WHAT TO DO:
According to the article on the commemorative coin and the 1969 decriminalization debate, which advocacy group does Helen Kennedy lead as executive director?

Criminalization continued post-1969
But Hooper insisted that legal persecution of homosexual acts persisted through certain provisions in the Code — such as gross indecency — and pointed to the urban police raids of gay bath houses that continued into the 1980s.
"I think the story of decriminalization and the myth, as I'm calling it, certainly benefits the Liberal Party and it benefits anybody with the last name Trudeau," he said, calling the coin a "big mistake."
Hooper is part of the Anti-69 Network, a group of activists and academics planning to hold a media event just before the new loonie is unveiled next week. The event will feature speakers arguing that Canada did not decriminalize homosexuality in 1969 and that LGBT Canadians still faced official persecution in the decades that followed: the criminalization of non-disclosure of HIV-positive status, a ban on blood donations from gay Canadians and oppressive policing tactics.
Not every LGBT activist agrees. Helen Kennedy is the executive director of the advocacy group Egale Canada, which was consulted on the new coin. She said 1969 was a "significant turning point" for Canada and the mint's official commemoration is a "big deal."
"Let's take it as a moment in time to acknowledge a recognition and to acknowledge that the current government wants to effect change for LGBT people in Canada," she said.
Liberal MP Rob Oliphant, who identifies as gay, said the coin's critics are missing the point. "Only someone who has come of age after 1969 could possibly fail to recognize the huge significance of the decriminalization of homosexuality," he told CBC News.
"To diminish the importance of what then-Prime Minister Pierre Elliott Trudeau did, as he changed the Criminal Code, diminishes every man, woman and transgendered person who has worked to make our world better and more inclusive."

GIVEN INFORMATION:
- Zn2NiO3 [Imm2]: ML-hybrid DFT (HSE06) predicted band-gap energy 2.30 eV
# Estimates from a network trained on simulations for materials that may not exist (not simulated directly)

compound, method, remark, formation energy [eV per atom]
a-Co74B17Mo9, ML-DFT-r2SCAN, a learned potential made the glass, 0.09
amorphous Fe30Co39B18Cr13, ML-DFT-r2SCAN, a learned potential made the glass, 0.08
"glassy P2O5/Na2O/GeO2-doped SiO2 (8 mol% P2O5, 5.7 mol% Na2O and 3.4 mol% GeO2)", ML-r2SCAN+rVV10, a learned potential made the glass, -2.79
"glassy Al2O3-ZrO2-La2O3 (32.6 mol% Al2O3 and 6.2 mol% La2O3, balance ZrO2)", ML-r2SCAN+rVV10, a learned potential made the glass, -3.49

WRITTEN RESPONSE:
Egale Canada